I know I had reached the acceptance stage of my financial grief at that time, when I was living in my sister’s basement and sleeping on her couch, because that is when I finally registered for unemployment insurance—a full nine months after I had lost my job.
For nine months, my wife had begged me over and over to register for unemployment insurance, and I had repeatedly told her, “I don’t have time.”
Talk about denial!
A few weeks after I registered for unemployment, I started receiving checks, and the money almost exactly covered my expenses. I then requested from the New York State Department of Labor that they pay me from the time I was initially unemployed, credit for a period during which no valid claim was filed, but my request was denied.
Apparently, I learned the hard way.

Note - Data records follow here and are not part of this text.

Computed values

triclinic Ag$_3$Au$_4$Sn$_2$ (space group P-1, triclinic) by DFT-r2SCAN => absorptive part of the interband relative permittivity at 0.5 eV 72, absorptive part of the interband relative permittivity at 0.75 eV 75, absorptive part of the interband relative permittivity at 1 eV 64, absorptive part of the interband relative permittivity at 1.25 eV 44, absorptive part of the interband relative permittivity at 1.5 eV 29, absorptive part of the interband relative permittivity at 2 eV 17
DFT results

HSE06 hybrid DFT run on CaAu4Al8Si (space group P4mm), neutral Au-on-Al antisite (site 1 of 4), 28-atom cell finished: density of states within about 0.4 eV of the Fermi level = 0.242 states/eV per atom
r2SCAN meta-GGA run on tetragonal Ca₂HfPt₄Ga₃ (space group P4̄m2) finished: lattice constant a = 4.150 Å, lattice constant c = 11.20 Å
r²SCAN+D3(BJ) run on rhombohedral NaBi₂TaO₆ (space group R3), W_{Ta}, 1-in-4 replacement (remark: doubtful: it includes the strain energy of another functional's geometry) finished: substitution energy = 3.91 eV
r2SCAN meta-GGA run on monoclinic ScHf₃Al₈ (space group Cm), Ga_{Al} (site 2 of 4), 1-in-24 replacement finished: density of states within about 0.4 eV of the Fermi level = 0.331 states/eV per atom
HSE06 hybrid DFT run on trigonal Sr₂YS₃ (space group P3̄m1), (112̄0) slab, 8.1 Å thick film finished: density of states within about 0.2 eV of the Fermi level = 0.306 states/eV per atom
HSE06 hybrid DFT run on cubic Nb₄GeSe₈ (space group F4̄3m), (001) slab, 10.4 Å thick film finished: ionization potential = 5.11 eV
HSE12s run on trigonal Hf₃Co₂Zn₃ (space group P31m), Nᵢ⁰, simulation box of 24 atoms finished: density of states within about 0.4 eV of the Fermi level = 0.442 states/eV per atom
optB88-vdW run on tetragonal GaGe₂Sb (space group I4̄2d), Ga_{Ge}⁰, supercell size: 32 atoms, reference: pure elements (remark: doubtful: it includes the strain energy of another functional's geometry) finished: formation energy = -0.05 eV
DFT (PBEsol) run on NdO2 (space group C2/m) finished: volume = 13.9 Å³/atom
r2SCAN meta-GGA run on monoclinic MnPtRhPd₆ (space group Cm) (remark: not the ground state) finished: volume = 14.8 Å³/atom
HSE06 hybrid DFT run on trigonal CoPt₂Ni₃ (space group P3̄m1), (101̄0) slab, 4.6 Å thick film finished: calculated band gap = 0.00 eV
HSE06 hybrid DFT run on tetragonal Ta₃B₂ (space group P4/mbm), (101) slab, 7.2 Å thick film finished: density of states within about 0.2 eV of the Fermi level = 0.339 states/eV per atom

r2SCAN+rVV10 gives a vacuum-separated ZrO2 (011) slab containing 8 cation planes and constructed from the non-centrosymmetric orthorhombic structure (space group Pca2_1) (polar axis c, with 1 H2O taken up on each face and 1 × (H⁺ taken off on the positive face and H⁺ added on the negative face) per 38 Å² cell) (remark: not checked against measurements) a layer-averaged bond length for cation layer 7 (layer 1 at the positive polar face) of 2.151 Å and a layer-averaged bond length for cation layer 8 (layer 1 at the positive polar face) of 2.101 Å. r2SCAN+rVV10 gives the 10-cation-layer free-standing (11-20) slab of hexagonal wurtzite GaN (P63mc) (with 3 H2O taken up on each face per 29 Å² cell) (remark: not checked against measurements; some molecules are loosely bound and turn easily; sensitive to the arrangement of H) a mean metal–ligand bond distance ⟨d⟩ in metal layer 7 numbered from the termination with the higher vacuum level of 1.947 Å, a mean metal–ligand bond distance ⟨d⟩ in metal layer 8 numbered from the termination with the higher vacuum level of 1.951 Å, a mean metal–ligand bond distance ⟨d⟩ in metal layer 9 numbered from the termination with the higher vacuum level of 1.934 Å and a mean metal–ligand bond distance ⟨d⟩ in metal layer 10 numbered from the termination with the higher vacuum level of 1.894 Å.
| compound | space group | functional | second-order elastic constant C33 [GPa] | second-order elastic constant C44 [GPa] | direction-averaged Drude plasma frequency [eV] | in-plane Drude plasma frequency [eV] | ħω_p,c [eV] | direction-averaged ρλ [10⁻¹⁶ Ω m²] |
|---|---|---|---|---|---|---|---|---|
| Nb2TaC3 | P-3m1, No. 164 | DFT (r2SCAN) | 566.7 | 250.0 | 7.147 | 7.190 | 7.061 | 8.147 |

Simulation summary

## calcium thioaluminate (space group R-3m, #166)
DFT-LDA results
enthalpy of formation: -1.5 eV per atom

## HgAl<sub>2</sub>Se<sub>2</sub> (space group R-3m, #166)
r²SCAN results
volume: 28 A^3/atom

## Ga<sub>2</sub>GeSe (space group I-42d, #122), pressure: 2 GPa
HSE results
remark: without LO-TO splitting
highest phonon wavenumber at q = 0 (without LO–TO splitting): 307 cm-1

## eta-Ti<sub>3</sub>N<sub>2</sub>, pressure: 15 GPa
r²SCAN results
volume: 10 A^3/atom

## Ba<sub>2</sub>ZnF<sub>6</sub> (space group P-3m1, #164)
mBEEF results
remark: doubtful
hole effective mass (harmonic mean over directions): 3.534 m_0

## Ga<sub>4</sub>NP<sub>2</sub>Sb (space group P3m1, #156), ε = +2% along [1-100], all other strain components zero
r²SCAN results
average distance from each atom to its closest neighbor: 2.248 Å
shortest N–X distance (X in the first shell): 1.949 Å
d<sub>max</sub> from N to its first coordination shell: 1.949 Å

## Ru<sub>7</sub>Rh (space group P-6m2, #187)
GGA-PBEsol results
volume: 13 A^3/atom

## AgAcPb2Se4 (space group #139), same cell size and shape as NaAcPb2Se4
r2SCAN+SOC results
calculated bandgap energy: 0.3 eV

## NbTa<sub>2</sub>VC<sub>2</sub> (space group Pm, #6)
GGA-PBEsol results
volume: 13 A^3/atom

## Ca2LaAl9 (space group R-3m)
HSE results
DOS within ~0.4 eV of E<sub>F</sub>: 0.377 states/eV per atom

## ordered Mg<sub>0.25</sub>Zn<sub>0.75</sub>S<sub>0.5</sub>Se<sub>0.5</sub> (space group Pm, #6)
DFT-LDA results
enthalpy of formation: -0.9 eV per atom

## ordered Mg<sub>0.25</sub>Hg<sub>0.75</sub>S<sub>0.5</sub>Se<sub>0.5</sub> (space group R3m, #160)
TASK results
DOS within ~0.2 eV of E<sub>F</sub>: 0.357 states/eV per atom

## Sn2Si3Se6 (space group C2)
r²SCAN results
volume: 24 A^3/atom

## LaIrGe (space group P-6m2, #187)
GGA-PBEsol results
volume: 22 A^3/atom

## Zn2Sn2GeO8 (space group C2)
r2SCAN+D3(BJ)-ATM results
remark: doubtful: it includes the strain energy of another functional's geometry
energy of mixing ΔE<sub>mix</sub> (reference states: Zn<sub>2</sub>Ge<sub>3</sub>O<sub>8</sub> and Zn<sub>2</sub>Sn<sub>3</sub>O<sub>8</sub>, both in space group C2/m): 17.17 meV atom⁻¹

## CsRb3Se2 (space group P-4m2)
r²SCAN results
remark: without LO-TO splitting
highest phonon wavenumber at q = 0 (without LO–TO splitting): 108 cm-1

## YHTe<sub>2</sub> (space group P2<sub>1</sub>/m, #11)
rVV10 results
enthalpy of formation: -0.8 eV per atom

## La<sub>7</sub>In (space group Fm-3m, #225), ε = +4.5% along [110], all other strain components zero
HSE results
calculated bandgap energy: 0.0 eV

## ordered Cd<sub>0.25</sub>Zn<sub>0.75</sub>Se<sub>0.5</sub>S<sub>0.25</sub>Te<sub>0.25</sub> (space group Cm, #8)
DFT-LDA results
CBM effective mass: 0.08 m_0

## ordered SrTe<sub>0.25</sub>Se<sub>0.75</sub> (space group Pmmm, #47)
MACE-MPA-0 (machine-learned potential) results
min. optical phonon freq. at Γ (imag. as negative): 59.24 cm-1

## Hg<sub>3</sub>Zn<sub>3</sub>S<sub>4</sub>Se<sub>2</sub> (space group P3m1, #156)
LDA (VWN) results
remark: doubtful: the gap is so narrow that the bands may be crossed or inverted
calculated lowest direct band-gap energy E<sub>dir</sub>: 0.050 eV

## Pt<sub>5</sub>In (space group C2/m, #12)
PET-MAD-S 1.6 (machine-learned potential) results
volume: 16 A^3/atom

## HfTiAl2 (space group P4/mmm)
SevenNet-0 (machine-learned potential) results
Voigt–Reuss–Hill shear modulus: 31.65 GPa
Young's modulus (Voigt–Reuss–Hill average): 86.90 GPa
elastic constant C<sub>11</sub>: 134.2 GPa
elastic constant C<sub>12</sub>: 97.72 GPa
elastic constant C<sub>13</sub>: 103.4 GPa
elastic constant C<sub>33</sub>: 152.1 GPa

## ZnGa<sub>4</sub>P<sub>4</sub>S (space group R3m, #160)
GGA-PBEsol results
min. optical phonon freq. at Γ (imag. as negative): 54.60 cm-1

Calculated properties

W3In intermetallic (space group #123); DFT-r2SCAN (remark: doubtful); mean Fermi velocity ⟨vF⟩: 4.489 10⁵ m/s
AlTaNi2 (space group P4/mmm); DFT-HSE06 (remark: doubtful); mean Fermi velocity ⟨vF⟩: 5.935 10⁵ m/s
Sc2OsPd intermetallic (space group #123), at the lattice parameters of Sc2OsNi; DFT-PBEsol (remark: doubtful); mean Fermi velocity ⟨vF⟩: 5.590 10⁵ m/s
Pd3Cd intermetallic (space group #221); LAK (remark: doubtful); mean Fermi velocity ⟨vF⟩: 3.216 10⁵ m/s
PtCu3 (space group Pm-3m), +1.5% uniaxial strain along [110]; DFT-r2SCAN (remark: doubtful); mean Fermi velocity ⟨vF⟩: 5.620 10⁵ m/s
AsS (space group P63/mmc), at 4.5 GPa; r2SCAN+D3(BJ) (remark: doubtful); mean Fermi velocity ⟨vF⟩: 9.853 10⁵ m/s
rock-salt LaS; r2SCAN+rVV10 (remark: doubtful); mean Fermi velocity ⟨vF⟩: 7.308 10⁵ m/s
NiAs-type ScTe (space group #194), -0.8% uniaxial strain parallel to [11-20]; DFT-PBEsol (remark: doubtful); mean Fermi velocity ⟨vF⟩: 3.137 10⁵ m/s
PtGe (platinum germanide) (space group #194), at the lattice parameters of ZrGe; TM (remark: doubtful); mean Fermi velocity ⟨vF⟩: 6.864 10⁵ m/s
InBi (space group P-6m2), +2% uniaxial strain along [0001], other dimensions held; r2SCAN+D3(BJ); mean Fermi velocity ⟨vF⟩: 10.05 10⁵ m/s
Sr2PtLi intermetallic (space group #160), at the lattice parameters of Sr2PtZn; DFT-PBEsol (remark: doubtful); mean Fermi velocity ⟨vF⟩: 4.145 10⁵ m/s
Fe3Pt intermetallic (space group #123); WC (remark: doubtful); mean Fermi velocity ⟨vF⟩: 2.472 10⁵ m/s
ZrGe (zirconium germanide) (space group #194), starting from the wurtzite structure; LAK (remark: doubtful); mean Fermi velocity ⟨vF⟩: 4.447 10⁵ m/s
awaruite (FeNi3), (111)-plane biaxial strain: +4.5%; DFT-r2SCAN (remark: doubtful); mean Fermi velocity ⟨vF⟩: 3.582 10⁵ m/s
B2 PbSe; DFT-r2SCAN; mean Fermi velocity ⟨vF⟩: 4.293 10⁵ m/s
InPbTe2 (indium lead telluride) (space group #123); DFT-PBEsol (remark: doubtful); mean Fermi velocity ⟨vF⟩: 5.657 10⁵ m/s
PdIn intermetallic (space group #63); DFT-PBEsol (remark: doubtful); mean Fermi velocity ⟨vF⟩: 9.127 10⁵ m/s
ScPt2Zn intermetallic (space group #123); rMS-RPBEl (remark: doubtful); mean Fermi velocity ⟨vF⟩: 7.616 10⁵ m/s
Bi (space group #62), under an applied pressure of 2 GPa; DFT-PBEsol; mean Fermi velocity ⟨vF⟩: 6.436 10⁵ m/s
CsCl-type CoSi (space group #221); r2SCAN+rVV10; mean Fermi velocity ⟨vF⟩: 2.542 10⁵ m/s; spin polarization ratio near the Fermi energy: -66.10 %; largest single-site spin moment (m_max): 0.940 μB
WCu2Zn intermetallic (space group #123); HSE12 (remark: doubtful); mean Fermi velocity ⟨vF⟩: 8.087 10⁵ m/s
Au2AgSn intermetallic (space group #160); DFT-r2SCAN (remark: doubtful); mean Fermi velocity ⟨vF⟩: 10.46 10⁵ m/s
WMo (space group Fd-3m); OFR2 (remark: doubtful); mean Fermi velocity ⟨vF⟩: 4.796 10⁵ m/s
WPt3 (space group R-3m); DFT-PBEsol (remark: doubtful); mean Fermi velocity ⟨vF⟩: 5.175 10⁵ m/s
V2C (space group P-3m1); DFT-PBEsol (remark: doubtful); mean Fermi velocity ⟨vF⟩: 1.989 10⁵ m/s
LaYMgAl intermetallic (space group #99), at the lattice parameters of LaYAgAl; SCAN (remark: doubtful); mean Fermi velocity ⟨vF⟩: 2.472 10⁵ m/s
TaSn intermetallic (space group #194); rSCAN (remark: doubtful); mean Fermi velocity ⟨vF⟩: 3.054 10⁵ m/s
Mn2PtIn intermetallic (space group #216), at the lattice parameters of Mn2CoIn; DFT-PBEsol; mean Fermi velocity ⟨vF⟩: 2.882 10⁵ m/s; spin polarization ratio near the Fermi energy: -21.52 %; largest single-site spin moment (m_max): 3.178 μB
MgAg2Sn (space group P4/mmm); rMGGAC (remark: doubtful); mean Fermi velocity ⟨vF⟩: 10.23 10⁵ m/s
AuAg intermetallic (space group #221); LDA (VWN) (remark: doubtful); mean Fermi velocity ⟨vF⟩: 11.20 10⁵ m/s
SrZnSn intermetallic (space group #187); DFT (LDA) (remark: doubtful); mean Fermi velocity ⟨vF⟩: 4.275 10⁵ m/s
WCo2Pt intermetallic (space group #123); AM05; mean Fermi velocity ⟨vF⟩: 2.233 10⁵ m/s; G_VRH: 152.4 GPa; E_Hill: 392.5 GPa; C11: 485.9 GPa; C12: 226.5 GPa; C13: 239.6 GPa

Simulation summary

TiFe4In (F-43m) by WC (remark: doubtful) -> calculated Eg 0.00 eV
Mg2Y3Sn (No. 164) by DFT-PBEsol -> calculated Eg 0.00 eV
NbRu5C4 (No. 123) by hybrid DFT (HSE06) -> calculated Eg 0.00 eV
C10H9BrN2O (No. 2) by DFT (LDA) -> calculated Eg 3.02 eV
CoCu2Al4 (No. 166) by hybrid DFT (HSE06) -> calculated Eg 0.00 eV
TiCo7 (Fm-3m), -1.5% biaxial strain in the (001) plane by DFT-PBEsol -> calculated Eg 0.00 eV
Hf2NbTl (Cmcm) by hybrid DFT (HSE06) -> calculated Eg 0.00 eV
hexagonal-diamond germanium, under biaxial strain of +1.5% in the (11-20) plane by GFN1-xTB (tight binding) -> calculated Eg 0.00 eV
LiLa2NbO6 (R3) by hybrid DFT (HSE06) -> calculated Eg 5.32 eV
OF2 (Pnma), at 2 GPa by HSEsol -> calculated Eg 5.04 eV
TiTeSe2 (Pm), +3.6% uniaxial strain along [100] by r2SCAN+rVV10 -> calculated Eg 0.00 eV
Mg3CdSn2O6 (No. 99) by HSEsol -> calculated Eg 0.89 eV
Sr3Zn6Ga3PbGe2 (No. 42) by DFT (r2SCAN) -> calculated Eg 0.00 eV
HgIn7 (No. 225) by hybrid DFT (HSE06) -> calculated Eg 0.00 eV
SbPS2Se2 (P1) by DD-r2SCANH -> calculated Eg 1.81 eV
Sb4AlP5 (I-4m2) by hybrid DFT (HSE06) -> calculated Eg 0.00 eV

You can only get unemployment insurance from the time you register.
What had I been thinking? I should have registered the day after I had received my last pay check. I could have used the money to support my children or reduce my credit card debt, yet I couldn’t bring myself to do it.
When I told the authorities that I had been proud, stubborn and stupid, they were not convinced. I don’t think it would have made any difference if I had told them that I had been in shock and denial. I should have told myself on January 1st, a day after my last paycheck, “Get over it and register for unemployment insurance!”
Reaching the stage of acceptance was also the turning point in my efforts to find a job. That is when I let professional career coach and business strategist Paloma Bowland into my life, started a serious self-evaluation, revised my resume, unified my social networking and marketing efforts, strengthened my brand and started feeling better about myself. That is when my search turned around and leads started solidifying in a manner in which they had not done so before. I soon found a job in my field.
In retrospect, I can clearly see how I passed through the seven stages of grief—shock, denial, anger, bargaining, depression, testing and acceptance—and I can clearly see how my personal job-loss grief unambiguously expressed itself in my relationship with money as I was searching for a job.
However, all during my job search, the only notion of which I was fully conscious was that I needed to find a job—and on that I never gave up.